The determination of the uncertainty in a calculated value according to some formula with a number of arguments is the subject of numerical analysis. The uncertainty in a result is dependent upon the formula at hand,
It is inevitable that the representation of numbers has a limited amount of significant digits, for calculation of uncertainty you are allowed to take one digit extra.

How is a relative uncertainty of 10^-16 related to the real world? What i remember from school is that uncertainties are significant in measurements (10^-3 is quite good) and in the case of calculations in interative loops, where they can sum up.

@parsley: hey! that pdf looks very nice for my ideas of explaining fp-inaccuracies … :slight_smile:
i call it ‘absolute’ vs. ‘relative’ fail (or precision) of a result, but it’s the same issue to understand! - thanks a lot,
the inaccuracies of calcs (or other spreadshets) fp calculations are! important as ‘spreadsheets rule the world’, and as they are unknown to most users, and as they sometimes ‘blow up’ in ‘ill conditioned’ calculations, thus if it’s possible to overcome them that could be a ‘good thing’,
for my idea i need to know about the ‘decimal precision’ of the operands therefore the amount of decimals in a number,
!! and it’s quite hard to calculate that from ‘e-string’ notations varying between ‘sheet’ and ‘basic’ and hiding parts by rounded display!! :frowning: - see macro added to question,
(‘decimal precision’: 1,5 is not! ‘1,5’ but represents a range [1,45 … 1,54999~] and thus is! different from 1,500, thus omitted trailing ‘0’ are the next challenge … )

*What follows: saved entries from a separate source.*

Si 4.615 7.999 5.043
Si 9.219 10.643 5
Si -3.08 10.661 5.035
Si -0.001 10.667 5.037
Si 3.077 10.662 5.037
Si 6.142 10.664 5.032
Si -4.609 13.323 5.035
Si 4.607 13.329 5.034
Si 7.669 13.322 4.995
Si -6.136 15.991 5
Si 6.157 15.993 5.033
Si 4.624 18.654 5.042
Si 3.099 21.308 5.002
Si -1.547 13.297 5.096
Si 1.547 13.303 5.085
Si -3.103 15.996 5.09
Si 0.007 15.989 5.081
Si 3.105 15.997 5.085
Si -1.563 18.678 5.088
Si 1.562 18.677 5.092
C 1.55 8.045 6.878
C -3.077 10.67 6.925
C 0 10.665 6.927
C 3.077 10.671 6.928
C 6.146 10.661 6.922
C -4.61 13.329 6.924
C 4.604 13.329 6.923
C 7.652 13.312 6.871
C -6.109 15.983 6.88
C 6.155 15.993 6.924
C 9.226 16.033 6.872
C -4.62 18.661 6.934
C 4.629 18.652 6.931
C -0.036 21.287 6.879
C 3.116 21.289 6.881
C -1.539 13.315 6.966
C 1.535 13.318 6.96
C 10.785 13.318 6.985
C -3.079 15.995 6.963
C 0.004 15.992 6.965
C 3.088 15.998 6.961
C -1.558 18.658 6.961
C 1.551 18.664 6.965
Si 9.103 14.289 7.413
Si -7.532 16.978 7.436
Si 1.538 22.02 7.437
Si -0.002 8.899 7.537
Si 7.678 11.543 7.535
Si 6.126 14.22 7.546
Si 7.677 16.902 7.546
Si 4.632 22.208 7.543
Si 3.091 8.91 7.559
Si -1.539 11.545 7.576
Si 1.537 11.548 7.574
Si 4.611 11.557 7.558
Si -3.076 14.213 7.577
Si 0 14.213 7.585
Si 3.071 14.216 7.574
Si -4.596 16.89 7.575
Si -1.537 16.877 7.583
Si 1.544 16.879 7.585
Si 4.624 16.882 7.574
Si -0.013 19.523 7.573
Si 3.101 19.525 7.574
Si -3.089 19.551 7.576
Si 6.159 19.55 7.56
Si 1.618 23.942 8.884
C 9.111 14.285 9.254
C 1.546 22.144 9.322
C 3.138 24.905 9.321
C 6.125 14.22 9.445
C 7.676 16.904 9.444
C 10.768 16.882 9.436
C -1.544 22.213 9.433
C 4.616 22.217 9.438
C 3.066 8.884 9.457
C -1.54 11.546 9.465
C 1.536 11.546 9.465
C 4.612 11.551 9.453
C -3.08 14.216 9.465
C -0.004 14.216 9.473
C 3.067 14.218 9.464
C -4.624 16.88 9.465
C -1.541 16.884 9.47
C 1.538 16.889 9.472
C 4.617 16.886 9.464
C -3.09 19.548 9.463
C -0.006 19.557 9.464
C 3.085 19.555 9.463
C 6.152 19.557 9.452
Si 7.637 13.319 10.036
Si 9.211 16.044 10.037
Si 1.525 8 10.066
Si -0.012 21.333 10.07
Si 3.092 21.331 10.07
Si 4.617 23.977 10.071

OK that’s a result, to comment on your original question "does someone have a macro, formula, function or similar at hand which computes the significant ‘after dot’ - decimal - digits of a value ", such a macro is hard/impossible to accomplish, because it is dependent upon the formula, so it comes down to sitting at a desk and work it out with pencil and piece of paper. eg: calculating 1/T1 - 1/T2, where T1=300 and T2=310, is common in chemical engineering and hard to calculate (in the 70’s with only logarithmic tables), but can be rewritten as (T2 - T1) / (T1 * T2). Which can be evaluated more precise.

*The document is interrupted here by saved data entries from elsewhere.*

Relaxed structures: CaNiRuGe2

One point defect at a time was put into CaNiRuGe2: Ni-on-Ge antisite; N interstitial. The perfect cell has 25 atoms. Its lattice was held, and the atoms relaxed.

CaNiRuGe2 (I-4m2), relaxed in PBEsol:
{"group": "I-4m2", "cell": {"a": 4.007, "c": 10.461}, "sites": [["Ca", "2a", 0, 0, 0], ["Ge", "4e", 0, 0, 0.3743], ["Ni", "2c", 0, 0.5, 0.25], ["Ru", "2d", 0, 0.5, 0.75]]}

CaNiRuGe2 (I-4m2), relaxed in r2SCAN+rVV10:
{"group": "I-4m2", "cell": {"a": 4.018, "c": 10.484}, "sites": [["Ca", "2a", 0, 0, 0], ["Ge", "4e", 0, 0, 0.3735], ["Ni", "2c", 0, 0.5, 0.25], ["Ru", "2d", 0, 0.5, 0.75]]}

A neutral Ni-on-Ge antisite in CaNiRuGe2 (I-4m2), 25-atom cell, relaxed in r2SCAN:
25
Lattice="2.016 -6.0481 5.2651 -2.016 6.0481 5.2651 -6.0481 -2.016 -5.2651" pbc="T T T"
Ni -4.012 -2.015 -2.626
Ru -6.048 0 -2.639
Ge -6.039 -2.029 -1.378
Ca -4.021 -4.006 -0.033
Ca -4.029 -0.031 -0.026
Ge -2.016 -2.016 1.209
Ge -2.004 -6.057 1.362
Ge -6.042 2.031 1.379
Ge -2.028 2.025 1.362
Ni -2.026 -4.028 2.621
Ru -3.996 -1.994 2.613
Ru -0.036 -2.038 2.613
Ni -6.048 0 2.636
Ni -2.006 -0.004 2.621
Ru -4.024 2.093 2.678
Ge -0.016 -4.056 3.898
Ge -4.042 -4.019 3.887
Ge -4.016 0.024 3.898
Ni -4.032 4.032 4.133
Ca -2.019 2.047 5.239
Ca -2.027 6.022 5.232
Ca -2.016 -2.016 5.279
Ge -0.006 -0.015 6.644
Ni -0.02 -2.017 7.904
Ru -2.024 -0.077 7.943

A neutral Ni-on-Ge antisite in CaNiRuGe2 (I-4m2), 25-atom cell, relaxed in PBEsol:
25
Lattice="2.0036 -6.0109 5.2305 -2.0036 6.0109 5.2305 -6.0109 -2.0036 -5.2305" pbc="T T T"
Ni -3.982 -2.003 -2.611
Ru -6.011 0 -2.623
Ge -5.999 -2.014 -1.348
Ca -3.993 -3.977 -0.035
Ca -3.999 -0.034 -0.027
Ge -2.004 -2.004 1.207
Ge -1.992 -6.018 1.33
Ge -6.005 2.015 1.347
Ge -2.015 2.01 1.33
Ni -2.014 -4.006 2.609
Ru -3.976 -1.982 2.603
Ru -0.031 -2.025 2.603
Ni -6.011 0 2.616
Ni -1.994 -0.002 2.609
Ru -3.999 2.09 2.657
Ge -4.02 -3.997 3.883
Ge -0.013 -4.038 3.888
Ge -3.995 0.03 3.888
Ni -4.007 4.007 4.119
Ca -2.004 -2.004 5.237
Ca -2.011 2.038 5.204
Ca -2.017 5.981 5.195
Ge -0.006 -0.011 6.578
Ni -0.026 -2.004 7.849
Ru -2.012 -0.086 7.888

A neutral Ni-on-Ge antisite in CaNiRuGe2 (I-4m2), 25-atom cell, relaxed in r2SCAN+rVV10:
25
Lattice="2.0089 -6.0268 5.2422 -2.0089 6.0268 5.2422 -6.0268 -2.0089 -5.2422" pbc="T T T"
Ni -3.998 -2.008 -2.616
Ru -6.027 0 -2.627
Ge -6.017 -2.021 -1.362
Ca -4.007 -3.992 -0.033
Ca -4.014 -0.03 -0.024
Ge -2.009 -2.009 1.202
Ge -1.997 -6.035 1.346
Ge -2.02 2.017 1.346
Ge -6.021 2.023 1.363
Ni -2.019 -4.014 2.611
Ru -3.983 -1.988 2.603
Ru -0.035 -2.03 2.603
Ni -6.027 0 2.624
Ni -1.999 -0.004 2.611
Ru -4.01 2.087 2.665
Ge -4.028 -4.005 3.88
Ge -0.015 -4.043 3.889
Ge -4.003 0.025 3.889
Ni -4.018 4.018 4.115
Ca -2.013 2.039 5.218
Ca -2.02 6.001 5.21
Ca -2.009 -2.009 5.254
Ge -0.006 -0.014 6.605
Ni -0.02 -2.01 7.868
Ru -2.017 -0.078 7.907

A neutral N interstitial in CaNiRuGe2 (I-4m2), 25-atom cell, relaxed in r2SCAN:
{"group": "I-4", "cell": {"a": 9.016, "c": 10.53}, "sites": [["Ca", "2a", 0, 0, 0], ["Ca", "8g", 0.0923, 0.2736, 0.5016], ["Ge", "4e", 0, 0, 0.3274], ["Ge", "8g", 0.0992, 0.3075, 0.1205], ["Ge", "8g", 0.0993, 0.3063, 0.878], ["N", "2b", 0, 0, 0.5], ["Ni", "2c", 0, 0.5, 0.25], ["Ni", "8g", 0.106, 0.7913, 0.7644], ["Ru", "2d", 0, 0.5, 0.75], ["Ru", "8g", 0.1067, 0.7883, 0.2366]]}

A neutral N interstitial in CaNiRuGe2 (I-4m2), 25-atom cell, relaxed in PBEsol:
{"group": "I-4", "cell": {"a": 8.961, "c": 10.461}, "sites": [["Ca", "2a", 0, 0, 0], ["Ca", "8g", 0.0923, 0.2728, 0.5018], ["Ge", "4e", 0, 0, 0.3262], ["Ge", "8g", 0.0992, 0.308, 0.119], ["Ge", "8g", 0.0994, 0.3064, 0.8789], ["N", "2b", 0, 0, 0.5], ["Ni", "2c", 0, 0.5, 0.25], ["Ni", "8g", 0.1063, 0.7908, 0.7651], ["Ru", "2d", 0, 0.5, 0.75], ["Ru", "8g", 0.1069, 0.7871, 0.2361]]}

A neutral N interstitial in CaNiRuGe2 (I-4m2), 25-atom cell, relaxed in r2SCAN+rVV10:
{"group": "I-4", "cell": {"a": 8.984, "c": 10.484}, "sites": [["Ca", "2a", 0, 0, 0], ["Ca", "8g", 0.0924, 0.2735, 0.5016], ["Ge", "4e", 0, 0, 0.327], ["Ge", "8g", 0.0992, 0.3077, 0.1199], ["Ge", "8g", 0.0993, 0.3064, 0.8786], ["N", "2b", 0, 0, 0.5], ["Ni", "2c", 0, 0.5, 0.25], ["Ni", "8g", 0.1061, 0.7911, 0.7646], ["Ru", "2d", 0, 0.5, 0.75], ["Ru", "8g", 0.1068, 0.788, 0.2364]]}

That’s what some parts of numeric mathematics are about, especially in making stable iterations that are fast and accurate.
Fractal mathematics were discovered by the observation that stopping an iteration and starting it again yielded different results, no matter how many digits were taken into account. So some systems/calculations are intrinsically unexact/stable.